When the nation's chief corruption watchdog is forced to step down and even Supreme Court judges face allegations of corruption — and compound the problem by resisting calls to open their assets to public scrutiny, it's easy to miss the forest for the trees.

Yes, Open magazine is right to demand that the Supreme Court stop indulging a double-standard when it comes to probity — going hammer and tongs after Central Vigilance Commissioner PJ Thomas while fighting tooth and nail against measures to make the court itself more transparent. But it doesn't stop with the court. 

The 2G spectrum scam has brought some mild criticism down on the corporate bigwigs accused of bribing the telecom minister to (allegedly) allocate licenses improperly. But the brief finger wagging was only an interlude in the cheering of the "entrepreneurs" who are in the driver's seat for India's growth story. And while politicians like A. Raja (the former telecom minister) inspire vituperative disgust, show me a pompous windbag brimming with criticism for an Indian politician, and I'll show you a guy who uses his own money and influence to jump the queue whenever and wherever he can.

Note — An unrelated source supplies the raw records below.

{"compound": "LaMgPd", "space_group": "P-62m", "method": "RPBE", "remark": "−2.69 eV on another face", "adsorption energy of O by RPBE [eV]": -2.92}
{"compound": "BiPdS", "space_group": "P213", "system": "(110) surface", "method": "RPBE", "surface energy [J/m2]": 0.4}
{"compound": "Ni2NbBO6", "space_group": "Pnma", "system": "ion: Cu, by: interstitial, directions: 1", "method": "a learned potential (on structures that it relaxed and DFT didn't)", "migration barrier for interstitial Cu along the easiest path, by a learned potential [eV]": 0.927}
{"compound": "ordered In0.875Al0.125Sb", "space_group": "F-43m", "system": "(110) slab", "method": "RPBE", "remark": "relaxed again to a volume 9% larger than its try's", "adsorption energy of O by RPBE [eV]": -0.15, "adsorption energy of CO by RPBE [eV]": -0.42, "adsorption energy of O less that of CO by RPBE [eV]": 0.26}
{"compound": "Ta2Be3", "space_group": "P-3m1", "system": "(01-12) slab", "method": "r²SCAN", "surface energy [J/m2]": 2.7}
{"compound": "HfGa", "space_group": "Pbcm", "system": "(101) slab", "method": "r²SCAN", "surface energy [J/m2]": 1.8}
{"compound": "M-type GdTaO4", "space_group": "C2/c", "method": "HSE06", "remark": "the magnetic order is undecided", "largest atomic moment [μB]": 6.88, "magnetisation [T]": 0.00, "lead of parallel spins over the best other order [meV per magnetic atom]": -1, "expt.": "saturation moment per atom 1.147 μB (powder, saturating magnetisation at 2 K and 9 T)"}
{"compound": "Rb2KYF6", "space_group": "P2_1/c", "method": "r2SCAN+U, at the ground state's structure", "estimated depth of Ce³⁺'s 5d level below the conduction band [eV]": 0.45}
{"compound": "AgZn2InS4", "space_group": "I-42m", "method": "r²SCAN", "bulk modulus [GPa]": 69}
{"compound": "Er2Rh3Ga5", "space_group": "Ibam", "system": "(110) slab", "method": "r²SCAN", "work function [eV]": 4.1}
{"compound": "V3Si2O8", "space_group": "P2_1/c", "system": "(101) slab", "method": "r²SCAN", "surface energy [J/m2]": 1.1}
{"compound": "Mn3Ge5Br16", "space_group": "Cm", "method": "r²SCAN", "remark": "the magnetic order is undecided", "largest atomic moment [μB]": 4.50, "magnetisation [T]": 0.08, "lead of parallel spins over the best other order [meV per magnetic atom]": -3}
{"compound": "Ba10Bi4O3", "space_group": "I4/mmm", "method": "r2SCAN+rVV10", "shear modulus [GPa]": 21, "Young's modulus [GPa]": 53}
{"compound": "MgGa2SnN4", "space_group": "I-42m", "method": "r2SCAN+rVV10", "remark": "no self-trapped carrier was found", "hole self-trapping energy [eV]": 0.00}
{"compound": "Sr2ZnSn3", "space_group": "P6_3/mmc", "system": "(0001) slab", "method": "r²SCAN", "surface energy [J/m2]": 0.8}
{"compound": "chalcopyrite copper aluminum diselenide", "method": "HSE06", "calculated least direct gap [eV]": 2.33, "calculated band gap with spin-orbit coupling [eV]": 2.28, "expt.": "band gap 2.71 eV (chalcopyrite), band gap 2.65 eV (chalcopyrite, 110 K)"}
{"compound": "HgZn7Ge8Te8O48", "space_group": "P312", "method": "r2SCANh", "net moment [μB/atom]": 0.0}
{"compound": "BeZnGe2As4", "space_group": "I-42m", "method": "r2SCAN+rVV10", "elongation of the equilibrium shape": 1.02, "flatness of the equilibrium shape": 1, "share of the equilibrium shape on its main form of face [%]": 48, "mean surface energy of the equilibrium shape [J/m²]": 0.971, "formation energy of a 5 nm particle [eV per atom]": -0.056, "sphericity of the equilibrium shape": 0.95}
{"compound": "Mg3TeO6 (magnesium orthotellurate)", "space_group": "R-3", "method": "r²SCAN", "volume [Å³/atom]": 11}
{"compound": "FeBe16Sn7Ge8As32", "space_group": "P-4", "method": "r²SCAN", "volume [Å³/atom]": 21}
{"compound": "Mn2CrSbO6", "space_group": "P21/c", "method": "r2SCAN+U+rVV10", "calculated band gap [eV]": 2.4}
{"compound": "SrZrGe2O7", "space_group": "C2", "method": "r2SCAN+rVV10", "volume [Å³/atom]": 14}
{"compound": "Hf2Pd2In", "space_group": "P4/mbm", "system": "(111) slab", "method": "r²SCAN", "work function [eV]": 4.0}
{"compound": "Na2PdS2", "space_group": "Cmc21", "method": "r²SCAN", "volume [Å³/atom]": 20}
{"compound": "Zr8CN2", "space_group": "C2/m", "method": "r²SCAN", "density [g/cm³]": 6.45, "energy above competing phases [meV/atom]": 80, "cohesive energy [eV/atom]": 6.58, "states at Fermi level [per eV per atom]": 0.42}
{"compound": "LaNb2O6", "space_group": "P-1", "method": "r²SCAN", "shear modulus [GPa]": 48, "Young's modulus [GPa]": 128}
{"compound": "CaNbN2", "space_group": "R-3m", "method": "r²SCAN", "density [g/cm³]": 5.53, "energy above competing phases [meV/atom]": 19, "cohesive energy [eV/atom]": 5.90, "states at Fermi level [per eV per atom]": 0.41}
{"compound": "Ti3Ta2B6", "space_group": "Cmmm", "method": "r²SCAN", "energy of formation [eV/atom]": -1.0}
{"compound": "La3Al2Sn2", "space_group": "Immm", "method": "r²SCAN", "calculated band gap [eV]": 0.0}
{"compound": "TiMn3", "space_group": "Cm", "system": "(110) slab", "method": "RPBE", "adsorption energy of whole N2 in RPBE [eV]": -1.95}
{"compound": "Sc16W16PN47", "space_group": "P1", "method": "r2SCANh", "calculated band gap [eV]": 1.6}
{"compound": "HgS2", "space_group": "Pa-3", "method": "HSE06", "calculated band gap [eV]": 0.7}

Full disclosure: It's contagious, and seems unavoidable. I tried to get a driving license the legal way (after several years driving with a foreign license….). I waited in line for 5 hours. Then I caved. When I went for the SECOND TRIP (5 hours was not enough), I first joined an "automobile association" whose principal role, as far as I can tell, is to grease the wheels at the licensing bureau.  It still took way longer than necessary, by the way, and my first license had a picture of an Indian dude on it, and the young guys who run the computers at the licensing bureau were actually spurred into faster action by the humor of the situation than by the "fixer."

But after that long digression…How can society seriously expect its leaders to be clean if regular folks are so ready to cheat the system? 

A few months ago some leading Indians wrote an open letter to the government calling for an end to graft, for instance. All of them have impeccable reputations, so far be it for me to suggest that they have bribed anybody in the past or the organizations that they represent have benefited from "arrangements" to get building approvals etc. But I could not help but think there was a far more powerful tool at their disposal than an open letter:

Even if none of them has ever paid a bribe before, they could have publicly banded together and pledged that neither they themselves or any organization where they held a leadership role would pay a bribe, even at the lowest level. And they might have challenged other powerful individuals and corporations to do the same. Because, you see, it's not only the politicians, judges and bureaucrats who are corrupt. It's you and me and everybody else.

It takes two to make the bribe go right.